For Hawrami, the conflict as actually a proxy dispute about the constitution of Iraq, which is set to be revised. ‘The problem is not the oil law but the constitution itself and we have always said, this is not the place to have the argument, and to change the spirit and fundamentals of the constitution’. However, he later conceded that, ‘Within one year, two, five years, there will be constitutional changes, no doubt about it’.
So how are IOCs hedging their bets in such a politically and legally, not to mention physically, insecure environment? The building of new political and diplomatic relationships with the relevant Iraqi departments is one, depending on existing political and diplomatic relationships with the relevant British governmental departments is another.
Attendees at Middle East Energy admitted that many former diplomats now work for Private Military Security Companies, contributing their knowledge of war zones to the intelligence and risk analysis portfolios of PMSCs in Iraq. Despite the FCO stating, ‘We have not offered strategic support to PMSCs’ it appears PMSCs have it through former diplomats working in their ranks. For example, Rob Sherwin, who worked as a Middle East Business Development advisor for Shell, before moving on to work as a Middle East Economic Advisor for the FCO, now works for Control Risks Group.

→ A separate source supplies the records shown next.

Calculated properties

Compound	Symmetry	System	Method	Remark	Result	experimental value
GeHf5N8	I-4, No. 82	-	DFT-PBE	doubtful	hole mass (harmonic mean over directions) 1.670 m_e	-
Co4Al3Fe	P4/mmm, No. 123	biaxially strained by +3% in the (100) plane	rev-vdW-DF2	-	calculated band gap 0.00 eV	-
Ga2SeS	P-6m2	-0.5% biaxial strain in the (0001) plane	PET-OMat-S+D3(BJ) (machine-learned potential)	without LO-TO splitting	top optical phonon 341 cm-1	unstrained GaSe0.5S0.5 (alloy, layered hexagonal, P63/mmc): highest zone-centre phonon 340 cm⁻¹ (Raman spectroscopy)
Sn2ZrS6	-	ultrathin sheet	DFT-HSE06	-	calculated smallest direct gap 1.915 eV	-
Sr2GeCrO6	P-3m1, No. 164	-	SevenNet-l3i5 (machine-learned potential)	-	volume 13.1 Å³/atom	-
ceria (CeO2)	Fm-3m, No. 225	+1.5% biaxial strain parallel to (111), zero out-of-plane strain	CHGNet 0.3.0+D3(BJ) (machine-learned potential)	-	energy relative to the unstrained cell 7.329 meV/atom; mean in-plane stress, positive in tension 5.480 GPa	-
CdBe3SSe3	R3m, No. 160	-	DFT (LDA)	-	lowest optical phonon at the zone centre (negative if imaginary) 85.73 cm⁻¹; mean electronic relative permittivity 6.383; long-wavelength refractive index (mean over directions) 2.526; birefringence (extraordinary less ordinary index) -0.009	-
ScNi3	Pm-3m, No. 221	at the lattice parameters of ScPd3	DFT (LDA)	-	net moment 0.10 μB/atom	-
Al2PAs	R3m, No. 160	-3.6% biaxial strain parallel to (11-20), zero out-of-plane strain	PBE0@PBE	-	calculated smallest direct gap 3.393 eV	-
GeSi2	P3m1	-2.4% biaxial strain in the (11-20) plane	GFN1-xTB (tight binding)	-	energy relative to the unstrained cell 13.17 meV/atom; mean in-plane stress, positive in tension -3.851 GPa	-
vacancy-ordered double perovskite Cs2TeCl6	-	+2% biaxial strain parallel to (001), zero out-of-plane strain	DFT-PBEsol	-	energy relative to the unstrained cell 1.296 meV/atom; mean in-plane stress, positive in tension 0.431 GPa	-
HfSn3Se8	P-3m1	-1.2% biaxial strain in the (0001) plane	PBE+D3(BJ)	-	energy relative to the unstrained cell 2.622 meV/atom; mean in-plane stress, positive in tension -1.400 GPa	-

The UK’s Treasury, Department for International Development, Foreign Office, UK Trade and Investment, Ministry of Defence, and the Department for Business Enterprise and Regulatory Reform all have staff working on Iraqi energy sector-related security and commercial issues.
It appears that other countries’ economies are still very much the province of the political and economic agendas of this government. A militarised free market fundamentalism hides behind the seemingly benign mantras of ‘economic and regulatory reform’, backed up by tanks, F16s and civil servants.

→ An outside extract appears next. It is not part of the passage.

Calculated properties

[AM05] MgTiCuPt (I-4m2), on the lattice of MgTiIrPt: electronic DOS in a window of about ±0.2 eV centered on the Fermi energy = 0.761 states/eV per atom, ⟨vF⟩ = 2.854 10⁵ m/s
[PBEsol+SOC] tetragonal ZrCo₂Sb₂ (I4/mmm): electronic DOS in a window of about ±0.2 eV centered on the Fermi energy = 0.569 states/eV per atom, maximum atom-resolved spin moment = 0.568 μ_B, max. abs. orbital moment on a single atom = 0.042 μ_B
[DFT-r2SCAN] monoclinic ZrTiGeSi₃ (C2): electronic DOS in a window of about ±0.2 eV centered on the Fermi energy = 0.328 states/eV per atom, unscreened plasma energy averaged over polarisation directions = 5.337 eV, product of resistivity and electron mean free path, averaged over directions = 12.88 10⁻¹⁶ Ω m²
[HSEsol] MoCu5 (Cmmm), on the lattice of MoNi5: electronic DOS in a window of about ±0.2 eV centered on the Fermi energy = 0.473 states/eV per atom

‘Middle East Economic / Energy Advisors’ have frequently been drawn from almost identical posts in companies such as Shell, with Rob Sherwin’s replacement James Husemeyer being no exception. Prior to joining the FCO, he worked as an advisor within Shell’s Global Security Team. The revolving door between the FCO, British Oil Companies and now Private Military Security Companies looks set to be in full swing, fuelled by the back-draft of the Iraq war.

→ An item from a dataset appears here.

Simulation summary

C2SiW (P3m1, trigonal) by DFT (r2SCAN) => a 3.094 Å, unit-cell edge length c 16.69 Å
Mg2Zn, (001) film, film thickness ca. 10 Å, {0001} surface in the underlying hexagonal setting, In substitution at the outermost Mg positions by DFT (PBE) => theoretical band gap Eg 0.00 eV
Al2InN3 (Cmc21, orthorhombic), C replacing N (3-fold site), 1 out of 18 by PBE0+D3(BJ)-ATM => theoretical energy of the lowest unoccupied state relative to the highest occupied state 1.629 eV, total magnetic moment per cell 1 μ_B, maximum local spin moment 0.376 μ_B
BaMn2Sb2 (I4/mmm, tetragonal), K replacing Ba, 1 out of 5 by DFT (PBE) (remark: doubtful) => total magnetic moment per cell 0.001 μ_B, maximum local spin moment 3.590 μ_B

But there is resistance, in the Iraqi civil society backlash against UK-US led plans to privatise Iraqi oil. This is being taken up and spread around the world by human rights activists.
The Hands Off Iraqi Oil campaign held its first international day of action on February 23rd Protests against Shell and BP took place in US, Netherlands and UK. 25 towns and cities took part in the UK. Petrol stations were occupied, shut down, climbed-upon and picketed. As the efforts of the British government and oil companies to control Iraqi oil plough on, so does the grassroots resistance to them. The fact that such a hard-lobbied for oil law cannot be passed, is testament to the growing movement against it.